I interrupted the chatter of my best friend Val who I’d been visiting with on the cell phone as Ed and I drove around. “Val, I gotta go. There’s a guy in this parking lot with a red train. I think I’m gonna ride.” Val knows better than to doubt my reasons for a quick exit. The next day our emails went like this:
“Sorry I had to duck out last night. Met an interesting Cajun guy with a road licensed train. Weird! but fun! In Beaux Bridge, LA for the next few days. Patty
Her reply, “Only you can write an excuse like this and have it be true. A Cajun guy with a road licensed train – yea only you - Please don’t smoke it all girlfriend.” Val
Tee took us into The Fruit Stand Market to give us a guided tour. Opening each upright freezer door, he pointed out things no Louisiana kitchen should be without, “Here’s our frozen crawfish, alligator, and okra for frying.” He led us to sacks of crawfish stacked on the cement floor and a display of Swamp Dust. “We use this stuff to boil our crawfish,” he explained. He moved quickly to a small freezer. When he lifted the lid, we saw three freezer sections marked small, medium, and jumbo each full of shrimp. “Now, I’ll warn you, these can be hard to peel, but they are delicious. I recommend the jumbo ones. Don’t waste your time peeling the other ones.”

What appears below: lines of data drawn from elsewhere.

Computed values

ordered MgTe0.5S0.5 (space group Pna2_1)
functional: HSE06
calculated least direct gap: 3.68 eV
calculated band gap with spin-orbit coupling: 3.49 eV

## AlN doped with phosphorus
HSE06 configuration-coordinate curves (equal parabolas), with PBE+U band edges corrected to HSE06 results
hole-capture barrier energy: 0.151 eV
DFT results

A freestanding sheet of HfS2 (uniaxial strain of +3% in the sheet plane, transverse to the shortest primitive vector) was studied in GGA-PBEsol, where its ionization potential equals 6.3 eV.

A freestanding sheet of PtSe2 was studied in HSE, where its ionization potential equals 6.2 eV.

A freestanding sheet of GeBiSbTe4 (uniaxially strained by +1.5% along a shortest lattice vector) was studied in LDA (remark: doubtful), where its ionization potential equals 4.6 eV.

A freestanding sheet of SnSSe was studied in rSCAN (remark: doubtful), where its ionization potential equals 6.8 eV.

Within PBE+D3(BJ), a freestanding sheet of GeSSe (+1% in-plane biaxial strain) (remark: doubtful) is found to have an ionization potential of 6.0 eV.

A freestanding sheet of HfNBr was studied in GGA-PBE, where its ionization potential equals 6.3 eV.

Within LAK, a freestanding sheet of ordered SnS0.5Se0.5 is found to have an ionization potential of 4.2 eV.

A freestanding sheet of Sb2Se2Te (-3% in-plane biaxial strain) was studied in HSE06@PBE, where its ionization potential equals 5.4 eV.

Within GGA-PBEsol, a freestanding sheet of ZrSeS (in the unit cell of SnSeS) (remark: doubtful) is found to have an ionization potential of 6.1 eV.

Within HSE06@PBE, a freestanding sheet of ordered W0.5Mo0.5S2 is found to have an ionization potential of 6.0 eV.

A freestanding sheet of MoTe2 (-1% in-plane biaxial strain) was studied in GGA-PBE, where its ionization potential equals 4.8 eV.

Within GGA-PBEsol, a sheet of PtSSe is found to have an ionization potential of 5.9 eV.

Simulation summary

Within HSE06, BiTiBaNaO6 [F-43m] is found to have a theoretical band gap of 1.94 eV.
PbCdSTe [R3m] was studied in HSE06, where its theoretical band gap equals 0.74 eV.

Computed values

r²SCAN predicts that indium gallium aluminum arsenide (InGa2Al3As6) [Pmm2] has a V/N of 23.7 Å³/atom.
HSE06 predicts that Cs4AuHCl2 [P2/m] has a V/N of 43.7 Å³/atom.
r2SCAN+D3(BJ) gives HfSnPtSe6 [R3] (-1.2% biaxial strain in the (0001) plane) a V/N of 24.5 Å³/atom.
HSE06 predicts that copper yttrium nitride (CuY3N) [Pm-3m] has a V/N of 21.4 Å³/atom.
Experimentally, ZrC (Fm-3m) has a volume of 12.98 Å³/atom (298 K, diffraction). r²SCAN gives zirconium carbide (ZrC) [P6/mmm] a V/N of 13.7 Å³/atom.
Experiment gives ZnAu3 (Cmce) a volume of 16.26 Å³/atom (diffraction). HSE06 predicts that intermetallic ZnAu3 [Pm-3m] has a V/N of 16.8 Å³/atom.
r²SCAN predicts that RbAlPH [P63mc] (-3% biaxial strain in the (0001) plane) has a V/N of 20.9 Å³/atom.
MACE-MPA-0 (machine-learned potential) predicts that Ag2TiSe3 [Imm2] has a V/N of 27.3 Å³/atom.
LDA gives cadmium mercury selenide (Cd3Hg2Se5) [I-4m2] (+1% [100] uniaxial strain) a V/N of 27.9 Å³/atom.
PBEsol predicts that lithium copper oxide (Li5CuO4) [C2/m] has a V/N of 9.4 Å³/atom.
HSE06 predicts that tantalum niobium molybdenum phosphide (TaNbMo2P4) [Amm2] has a V/N of 14.8 Å³/atom.
LDA gives chromium aluminum gallium sulfide (Cr2AlGaS6) [Cm] a V/N of 18.1 Å³/atom.
HSE06 gives intermetallic Sr4PtAu [P4/mmm] a V/N of 36.1 Å³/atom.
PBEsol+D3(BJ) gives magnesium cadmium mercury telluride (MgCdHg2Te4) [Pm] a V/N of 32.5 Å³/atom.
HSE06 predicts that intermetallic TiCo3Zn2 [P4/mmm] has a V/N of 11.9 Å³/atom.
r2SCAN+D3(BJ)-ATM predicts that barium hafnium titanium oxide (Ba3HfTi2O9) [P-3m1] has a V/N of 13.2 Å³/atom.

| crystal | symmetry | case | theory | net moment [μB per atom] |
|---|---|---|---|---|
| (101) Au3Mg2Ti surface | P4/mmm, #123 | 12.1 Å film | r²SCAN+D3(BJ)-ATM | 0.20 |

According to r2SCAN+rVV10, ZrSe2 (P6_3mc) has a calculated band gap of 0.8 eV. In experiments on ZrSe2 (1T, P-3m1), the band gap is 1.2 eV.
- Zr₃S₂Se₄ (space group P3m1): rev-vdW-DF2 (remark: doubtful: the gap is so narrow that the bands may be inverted) electron effective mass m* 0.47 m_e
- AgC₆F₅ (space group Cmcm): optPBE-vdW electron effective mass m* 1.51 m_e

Within r²SCAN, SiSeS (space group P4/mbm) is found to have a formation energy from the elements of 0.3 eV per atom.
In2PAs (space group P-4m2) was studied in GGA-PBEsol (remark: doubtful: the gap is so narrow that the bands may be crossed or inverted), where its calculated smallest direct gap equals 0.051 eV.
Within HSE, ordered Ga0.2Al0.8N (space group I-4) (+3% uniaxial strain along [110]) is found to have a calculated smallest direct gap of 4.776 eV.
Within PET-OMAD-S (machine-learned potential), Au2HgSiSe4 (space group Pmn21) is found to have a frequency of the lowest Γ-point optical mode (negative values denote imaginary frequencies) of 17.98 cm^-1.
* Ag at the Σ7 (111) twist grain boundary in fcc Cu, substituting for Cu, 2.58 solute atoms per nm²: LAK + Landauer transport (remark: the same calculation in r2SCAN missed its lab check on pure metals' clean boundaries; the solute changed the boundary's structure; may not be converged) solute-induced increase in specific grain boundary resistance 0.016 fΩ m², resistance-area product 0.121 fΩ m², mean electron reflectance 11.9 %, Landauer–Büttiker conductance per unit area 0.9830 ×10¹⁵ S/m²
* B solute at the bcc Mo Σ7 (321)[-111] STGB, interstitial, 5.38 solute atoms per nm²: r2SCAN + Landauer transport (remark: this method missed its lab check on pure metals' clean boundaries; the solute changed the boundary's structure; may not be converged) solute-induced increase in specific grain boundary resistance 0.118 fΩ m², resistance-area product 0.885 fΩ m², mean electron reflectance 51.3 %, Landauer–Büttiker conductance per unit area 0.5799 ×10¹⁵ S/m²
* interstitial C at the asymmetric 64° grain boundary (8 -9 1 12)/(3 2 -5 -18) in hcp Ru, site ranked 78 of 106 from the most stable by a learned potential, 0.8 solute atoms per nm²: LAK + Landauer transport (remark: the same calculation in r2SCAN missed its lab check on pure metals' clean boundaries; it moved off that site as it relaxed) solute-induced increase in specific grain boundary resistance 0.056 fΩ m², resistance-area product 0.754 fΩ m², average reflection probability R for electrons incident from the (8 -9 1 12) grain 55.7 %, average reflection probability R for electrons incident from the (3 2 -5 -18) grain 57.6 %, Landauer–Büttiker conductance per unit area 0.7509 ×10¹⁵ S/m²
DFT results

We ran r²SCAN on In5AlAs6 (Cm) (-1.5% uniaxial strain along [100]) and found that its maximum distance from In to its first-shell neighbors is 2.676 Å and its mean ε$_{trans}$ is 0.385 %.
We ran r²SCAN on ZnInSiN$_3$ (Cc) (+1.2% biaxial strain in the (001) plane) and found that its maximum distance from In to its first-shell neighbors is 2.197 Å and its out-of-plane strain ε$_⊥$ for the (001) orientation is -0.790 %.
When InAgO (Pma2) (+1.6% uniaxial strain along [010]) is calculated with rev-vdW-DF2, the maximum distance from In to its first-shell neighbors is 2.171 Å and the mean ε$_{trans}$ is -0.748 %.
When AlGa$_6$InN$_8$ (Pm) (-0.5% biaxial strain in the (010) plane) is calculated with GGA-PBEsol, the maximum distance from In to its first-shell neighbors is 2.132 Å and the out-of-plane strain ε$_⊥$ for the (010) orientation is 0.344 %.
When InB3N3Sb (Pmm2) is calculated with PBE+D3(BJ), the maximum distance from In to its first-shell neighbors is 2.250 Å.
When SnIn$_3$Au$_2$Pd$_2$ (Amm2) (+1.2% uniaxial strain along [001]) is calculated with DFT-LDA, the maximum distance from In to its first-shell neighbors is 3.069 Å and the mean ε$_{trans}$ is -0.492 %.
When AlIn$_2$N$_3$ (Cmc2$_1$) (-0.8% biaxial strain in the (100) plane) is calculated with GGA-PBE, the maximum distance from In to its first-shell neighbors is 2.188 Å and the out-of-plane strain ε$_⊥$ for the (100) orientation is 0.613 %.
We ran r²SCAN on In$_2$PbO$_4$ (Ama2) and found that its maximum distance from In to its first-shell neighbors is 2.090 Å.
We ran GGA-PBE on TlInAsBr (Fmmm) (+3% biaxial strain in the (001) plane) and found that its maximum distance from In to its first-shell neighbors is 3.101 Å and its out-of-plane strain ε$_⊥$ for the (001) orientation is -2.371 %.
We ran GGA-PBEsol on BiIn (Immm) and found that its maximum distance from In to its first-shell neighbors is 3.294 Å.
When Al$_4$GaIn$_2$P$_7$ (Imm2) (-1% biaxial strain in the (001) plane) is calculated with GGA-PBE, the maximum distance from In to its first-shell neighbors is 2.556 Å and the out-of-plane strain ε$_⊥$ for the (001) orientation is 0.967 %.
When In$_3$NP$_2$ (Pm) (-2.4% biaxial strain in the (001) plane, other dimensions held) is calculated with r²SCAN (remark: doubtful: the result may have an error that comes from the set-up or the analysis), the maximum distance from In to its first-shell neighbors is 2.540 Å.
We ran GGA-PBE on GaIn$_4$Sb$_5$ (Cm) (-2.4% biaxial strain in the (001) plane) and found that its maximum distance from In to its first-shell neighbors is 2.865 Å and its out-of-plane strain ε$_⊥$ for the (001) orientation is 2.030 %.
We ran GGA-PBE on Sc2InAlN4 (Cmmm) (-2% uniaxial strain along [100]) and found that its maximum distance from In to its first-shell neighbors is 2.355 Å and its mean ε$_{trans}$ is 0.438 %.
We ran GGA-PBE on InScN$_2$ (Cm) (-1.5% uniaxial strain along [010]) and found that its maximum distance from In to its first-shell neighbors is 2.374 Å and its mean ε$_{trans}$ is 0.354 %.
When Al$_2$GaIn$_2$P$_5$ (Cm) (+2.25% biaxial strain in the (100) plane) is calculated with GGA-PBEsol, the maximum distance from In to its first-shell neighbors is 2.578 Å and the out-of-plane strain ε$_⊥$ for the (100) orientation is -1.536 %.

Simulation summary

bare TiN(100) versus amorphous Al2O3 with 7.2 OH per nm², initial uptake of bis(cyclopentadienyl)dihydridomolybdenum after the inhibitor acetic acid (100 Pa; a full layer wherever it stays), precursor at 10 Pa
functional: transition-state theory on rev-vdW-DF2//r²SCAN+rVV10 (no better than guessing on published processes)
remark: this method missed its lab check on sticking probabilities; first steps on ideal surfaces, not a film's selectivity; one patch of a glass that a learned potential made; the slab has a lower form; this approach missed its lab check on selectivity; uptake on Al2O3 is rough; uptake on TiN(100) is rough
log10 of the uptake rate on TiN(100) over that on Al2O3 (150 °C): -0.4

Calculated properties

| Compound | Space group | Functional | Result |
|---|---|---|---|
| Ag2Ru2O7 | C2/m, monoclinic | HSE06 | electronic permittivity 8.02; refractive index 2.83; birefringence 0.762; reflectance below the gap 0.229; electronic polarisability 28.3 Å³ per formula unit |
| La2Ni2O5 | C2/c, monoclinic | PBEsol+U | electronic permittivity 5.81; ionic permittivity 15.7; refractive index 2.41; birefringence 0.134; reflectance below the gap 0.171; electronic polarisability 16.7 Å³ per formula unit |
crystal & symmetry & system & functional & work function φ [eV] \\
\hline
Ni₃ZnN & Pm3̄m & (310) surface, spin polarisation off & r2SCAN & 4.8 \\
Sc₂CO & Fd3̄m & (100) surface & r2SCAN & 3.3 \\
Nb6O & C2/m & (100) surface & r2SCAN & 4.4 \\
Ru₂TaIn & Fm3̄m & (100) surface & r²SCAN+rVV10 & 3.7 \\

Computed values

formula & symmetry & system & method & remark & result \\
\hline
NiCu5 & Amm2, #38 & - & r²SCAN+rVV10 & - & density of states within about 0.4 eV of the Fermi energy 0.490 states/eV per atom \\
ordered ZrS0.5Se1.25Te0.25 & P3m1, #156 & O_S (site 1 of 2), 1 in 6 & N12 & doubtful & density of states within about 0.4 eV of the Fermi energy 0.203 states/eV per atom \\
ZrTiNi4Si12 & C2/m & - & r2SCAN & - & density of states within about 0.4 eV of the Fermi energy 0.395 states/eV per atom; mixing energy relative to TiNi2Si6 and ZrNi2Si6 in the Immm structure 9.227 meV per atom \\
VNiSi & P3m1, #156 & Sn_Si (next to 4 Ni and 6 V), 1 in 12 & PBEsol & - & density of states within about 0.4 eV of the Fermi energy 0.781 states/eV per atom; electron spin polarization in an energy window around EF -0.47 %; total spin moment per cell 3.949 Bohr magnetons; maximum site-projected spin moment 0.494 Bohr magnetons \\
Cu2GaAl3 & P-4m2 & Au substituting for Cu, 1 in 8 & LDA & - & density of states within about 0.4 eV of the Fermi energy 0.290 states/eV per atom \\
Pd3Ni3Ge2Si & P31m, #157 & neutral N_i, 27-atom cell & HSE06 & - & density of states within about 0.4 eV of the Fermi energy 0.228 states/eV per atom \\
Hf3Ti4N7 & R3m, #160 & - & r2SCAN & - & density of states within about 0.4 eV of the Fermi energy 0.377 states/eV per atom \\
Ti2TaRu6Al3 & P-3m1, #164 & - & HSE06 & - & density of states within about 0.4 eV of the Fermi energy 0.552 states/eV per atom \\
Mn2CoFe3 & P-3m1, #164 & - & r²SCAN-L & - & density of states within about 0.4 eV of the Fermi energy 0.996 states/eV per atom; electron spin polarization in an energy window around EF 36.29 %; maximum site-projected spin moment 2.182 Bohr magnetons \\
ordered W0.25Mo0.75S0.5Te1.5 & Pm, #6 & Bi_Mo (site 3 of 3), 1 in 6 & r²SCAN+D3(BJ) & - & density of states within about 0.4 eV of the Fermi energy 0.322 states/eV per atom \\
B6C & R-3m, #166 & Ga_C, 1 in 8 & HSE06 & - & density of states within about 0.4 eV of the Fermi energy 0.046 states/eV per atom \\
C15 YbCo2 & - & Ni_Co, 1 in 16 & r2SCAN & 4f moments left out & density of states within about 0.4 eV of the Fermi energy 0.842 states/eV per atom; electron spin polarization in an energy window around EF -70.54 %; total spin moment per cell 20.69 Bohr magnetons; maximum site-projected spin moment 1.623 Bohr magnetons \\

DFT results

As2Te [P4/nmm] | r²SCAN+D3(BJ) | electronic density of states near the Fermi level (within about 0.2 eV) 0.287 states/eV per atom
Ga4SeS3 [P3m1], under biaxial strain of -1.6% in the (0001) plane | PBE+D3(BJ) | unit-cell edge length a 3.576 Å | unit cell dimension c 15.66 Å | mass per unit volume 4.347 g/cc | average nearest-neighbor distance ⟨d_NN⟩ 2.359 Å | minimum first-shell coordination distance d_min of Ga 2.336 Å | first-shell Ga bond distance (max.) 2.446 Å
K2PtCl6-type Rb2TiCl6 | HSE06 | calculated lowest direct bandgap 3.552 eV
MoReS3Se [P3m1], under biaxial strain of -1.5% in the (0001) plane | PBE+D3(BJ) | electronic density of states near the Fermi level (within about 0.2 eV) 0.330 states/eV per atom | strain energy 4.558 meV per atom | mean in-plane stress σ_∥ (positive = tensile) -3.078 GPa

First-principles data

Ba₂SmInSe₅ (barium samarium indium selenide) [Cmc2₁, orthorhombic]
functional: HSE
remark: 4f levels left out
calculated minimum vertical gap between the valence and conduction bands: 1.97 eV
calculated band gap with SOC: 1.87 eV

ordered Bi₂Te₂.₅S₀.₅ [R3̄m, rhombohedral]
functional: r²SCAN
calculated minimum vertical gap between the valence and conduction bands: 0.68 eV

“When you come back tomorrow, I won’t be here ‘cause it’s my day off.” Tee was nearly apologizing. “You’ll see how good this food can be, yes you will.”
We returned to The Fruit Stand with a noontime appetite. Anne took over where Tee left off. She sized us up as if to measure what we could eat. She scribbled an order on a pad like a doctor writing a prescription – three pounds crawfish, one pound jumbo shrimp, four potatoes, two corn-on- the-cob, and two Cokes. Then she ripped the paper from the pad and taped it to the front of her shirt. “You’ll enjoy this,” she assured.
While she ran water on the jumbo shrimp to defrost them, she took us into the kitchen where crawfish scratched at the sides of four plastic buckets. Anne hoisted one of the buckets and dumped the creatures on a conveyer to demonstrate how they are washed. “They think they can get away,” she said as she picked up one of the crawfish trying to retreat back up the shoot to the washer, “but they can’t.” She dropped the wiggling fellow in with the rest.
She lifted a metal lid from to show us steaming mounds of red potatoes and corn. “I’m gonna fix you some dip for the potatoes, crawfish and shrimp. It’s mayonnaise and seasoning called Slap Ya Mama.”
“The Department of Health says we have to boil the crawfish 12 minutes,” Anne told us as she dumped our lunch into boiling water and set the kitchen timer. “Shrimp will take four minutes.”
Those 12 minutes passed quickly because Anne showed us the local cuisine Tee had missed…pickled okra, boxed batters, tobacco, Swamp Dust, and Slap Ya Mama in varying degrees of spiciness. Before the timer could bing, Anne headed to the kitchen. She returned with our feast!
Not a morsel remained. Anne judged us well.